The government body supporting breakthrough green automotive technologies, like the micro gas turbines in Jag’s C-X75 concept, has survived the ‘bonfire’ of the quangos announced today.

The Technology Strategy Board will continue to provide help and ‘seed’ funding for new car-industry technologies as it has since being formed in 2007.

In that time the TSB has paid out £100m for 72 low carbon vehicle projects, funding that has been matched by industrial companies to channel a total of £200m into innovative automotive technology in the last three years under the TSB.

Read more on the Jaguar C-X75

As well as helping Bladon Jets develop its micro gas turbines, the TSB has funded Jag’s Limo Green project with Lotus Engineering, flywheel hybrid technology, and most importantly the UK-wide trials of electric vehicles, under the Ultra Low Carbon Vehicle Demonstrator project. The fleets of Mini-Es, plug-in hybrid Toyota Priuses and Smart EVs currently operating in the UK, are all part-funded by the TSB.
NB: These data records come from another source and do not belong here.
Relaxed structures: GaN/In0.125Al0.625Ga0.25N on GaN(10−10)

Each layer is strained to the substrate's lattice, and an alloy is one quasirandom cell.

A superlattice of the two layers (Al20Ga40In4N64), relaxed in r2SCAN:
128
Lattice="10.362 0 0 0 6.364 0 0 0 21.9879" pbc="T T T"
N 0.672 1.577 0.889
Ga 3.87 1.59 0.864
N 5.828 1.589 0.893
Ga 9.07 1.586 0.896
N 0.675 4.786 0.896
Ga 3.868 4.772 0.868
N 5.824 4.774 0.9
Ga 9.074 4.776 0.92
Ga 1.297 0.001 1.83
N 3.25 0 1.807
Ga 6.468 0 1.819
N 8.424 0.003 1.823
Ga 1.292 3.18 1.811
N 3.246 3.18 1.804
Ga 6.469 3.181 1.813
N 8.428 3.177 1.816
Ga 3.885 3.182 3.65
N 0.655 0 3.659
Ga 9.064 0 3.655
N 0.657 3.182 3.651
N 5.836 3.182 3.655
Ga 9.065 3.181 3.652
Ga 3.887 6.363 3.652
N 5.836 6.363 3.659
Ga 1.298 1.59 4.569
N 3.249 1.59 4.578
Ga 6.471 1.591 4.577
N 8.423 1.592 4.56
Ga 1.295 4.773 4.573
N 3.249 4.773 4.582
Ga 6.472 4.772 4.581
N 8.426 4.772 4.57
N 0.658 1.587 6.402
Ga 3.884 1.589 6.424
N 5.833 1.59 6.416
Ga 9.067 1.591 6.387
N 0.656 4.777 6.407
Ga 3.886 4.774 6.43
N 5.838 4.774 6.424
Ga 9.062 4.774 6.407
Ga 1.294 0.002 7.332
Ga 6.474 0.004 7.346
N 8.428 0.013 7.309
Ga 1.297 3.18 7.308
Ga 6.472 3.178 7.341
N 8.424 3.17 7.302
N 3.247 0.002 7.363
N 3.249 3.18 7.357
Ga 9.066 0.017 9.142
N 0.663 3.184 9.132
Ga 9.065 3.168 9.132
N 0.669 0.001 9.18
Ga 3.881 0.01 9.211
N 5.827 0.015 9.186
Ga 3.883 3.171 9.204
N 5.827 3.168 9.18
N 8.364 4.772 9.929
Ga 1.292 1.616 10.085
Ga 6.469 1.594 10.126
N 8.423 1.594 10.103
Ga 1.348 4.752 10.052
Ga 6.434 4.771 10.092
N 3.261 1.592 10.189
N 3.307 4.77 10.169
N 0.58 1.705 11.879
N 0.757 4.671 11.864
In 9.014 4.76 11.925
Al 3.946 1.6 11.968
N 5.838 1.602 11.986
Ga 8.995 1.61 11.975
Al 3.947 4.757 11.967
N 5.865 4.763 11.988
In 1.357 0.027 12.866
Al 6.417 0.015 12.885
Ga 1.346 3.172 12.875
N 3.328 3.173 12.873
Al 6.424 3.168 12.895
N 3.484 6.363 12.872
N 8.323 0.087 12.968
N 8.305 3.099 12.986
Al 9.03 0.011 14.711
N 0.651 3.18 14.74
Al 3.858 3.185 14.706
N 5.756 3.19 14.672
Al 9.058 3.173 14.698
Al 3.907 6.356 14.715
N 5.796 6.355 14.681
N 0.585 0.008 14.833
N 8.395 1.6 15.476
Al 1.323 1.581 15.596
N 3.26 1.583 15.588
Ga 6.446 1.597 15.581
Al 1.27 4.788 15.61
N 3.222 4.777 15.6
Ga 6.47 4.766 15.595
N 8.444 4.765 15.567
N 0.784 1.51 17.36
Al 3.93 1.576 17.405
Al 3.931 4.779 17.397
N 5.83 4.78 17.447
N 0.602 4.864 17.358
N 5.856 1.582 17.465
In 9.033 1.581 17.473
Ga 9.004 4.786 17.456
N 3.483 3.184 18.313
Ga 1.345 6.348 18.349
N 3.327 6.35 18.309
In 1.358 3.213 18.403
Al 6.41 3.201 18.357
Al 6.417 6.344 18.358
N 8.32 3.287 18.482
N 8.3 6.259 18.486
Al 3.851 6.359 20.138
N 5.754 6.36 20.134
Al 3.904 3.181 20.156
N 5.796 3.183 20.152
Al 9.02 3.204 20.23
Al 9.052 6.34 20.2
N 0.632 6.36 20.207
N 0.565 3.184 20.367
N 3.198 1.593 20.985
Ga 6.468 1.58 21.043
N 8.441 1.578 21.028
N 3.198 4.766 20.99
Al 1.267 1.58 21.092
Al 1.27 4.782 21.101
Ga 6.468 4.782 21.054
N 8.437 4.785 21.081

The Ultra Low Carbon Vehicle Demonstrator is the TSB’s single biggest automotive project, attracting £25m of funding alone to put over 200 EVS and plug-in hybrids on UK roads to evaluate the operational practicalities and problems.

That project’s scope includes charging infrastructure and the need to beef up the local electricity grid to cope with re-charging the thousands of EVs forecast to be on the roads by 2020.

Although the TSB has survived, its mode of operation is likely to change. Funding of projects has been shared with the Regional Development Agencies, which are being swept away under cost-cutting reforms.

Read more on the Jaguar Limo Green

Apart from having to battle harder for scarcer government funds, the TSB may end-up with a wider role on national projects like the Ultra Low Carbon Vehicle Demonstrator.

The TSB, part of Vince Cable’s industry department, administers government research and development money for cars through its grandly-titled Low Carbon Vehicles Innovation Platform, which is expected to continue working possibly up to 2017, depending on the need to keep supporting new technology.

That should take its operations close to the 2020 date when the EU expects the average carbon footprint of the European auto industry to have fallen to 95g/km, demanding significant numbers of EVs and plug-in hybrids.